Back in July Jonathan Eley noted the wide range of possible changes to employment law heralded by Theresa May's arrival in No 10 Downing Street, perhaps the most headline-grabbing of which was worker representation on company boards. Clearly four months is a long time in politics, particularly in this most eventful of years, because on Monday in her speech to the CBI the Prime Minister back-tracked on the policy.
She said that there would be no mandating of companies to appoint workers or consumers to their boards and that "it will be a question of finding the model that works" for each company. She highlighted a range of options such as "advisory councils or panels" that could work within existing company board structures.
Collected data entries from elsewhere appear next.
Calculations on Cu (shear strain of +5.4% between the [001] and [110] directions) with rSCAN (remark: doubtful) yield a strain energy per atom of 9.331 meV per atom.
Calculations on Al₂Ca₃Te₆ in No. 146 (-1% (0001) biaxial strain) with PBEsol+D3 yield a strain energy per atom of 1.446 meV per atom and a mean in-plane stress (negative in compression) of -0.575 GPa.
With LAK, we obtain for GaN (shear strain of +4.5% between the [11̄00] and [112̄0] directions) a strain energy per atom of 9.492 meV per atom and a shearing stress of 5.563 GPa.
Calculations on MgGeP₂O₈ in No. 12 (uniaxially strained by -2% along [001]) with SevenNet-0+D3(BJ) (machine-learned potential) yield a strain energy per atom of 1.537 meV per atom and a uniaxial stress σ (positive in tension) of -2.370 GPa.
Calculations on rutile SnO2 in P42/mnm (+2.4% uniaxial strain along [001]) with rigid-ion Morse (force field) yield a strain energy per atom of 7.238 meV per atom and a uniaxial stress σ (positive in tension) of 8.007 GPa.
With rev-vdW-DF2, we obtain for 3R-WS₂ (+3% (0001) biaxial strain) a strain energy per atom of 27.07 meV per atom and a mean in-plane stress (negative in compression) of 7.839 GPa.
With DFT (PBEsol), we obtain for tetragonal SiS₂ (-0.8% (110) biaxial strain) a strain energy per atom of 0.540 meV per atom and a mean in-plane stress (negative in compression) of -0.447 GPa.
Calculations on Ni₃CoLa₄Ca₂ in No. 8 (-1% (001) biaxial strain) with PET-OMat-S (machine-learned potential) yield a strain energy per atom of 1.073 meV per atom and a mean in-plane stress (negative in compression) of -0.648 GPa.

This seems to be an area where the Prime Minister has decided to row back and perhaps save political capital for dealing with the many contentious issues lying ahead. It comes at a time when the government appears particularly keen to stress its pro-business credentials in the face of much uncertainty over Brexit.
There is of course plenty of scope for further policy announcements on employment issues further down the line, not least with Brexit, the independent review being led by Matthew Taylor of the RSA into modern employment practices and the government's forthcoming green paper on corporate governance. Indeed in her speech, Theresa May made clear that the green paper will address executive pay amongst other issues.
We will be keeping a watching brief to see what emerges over the coming months but perhaps the lesson from this week is to remember that announcing a radical policy is one thing, but actually implementing it is quite another.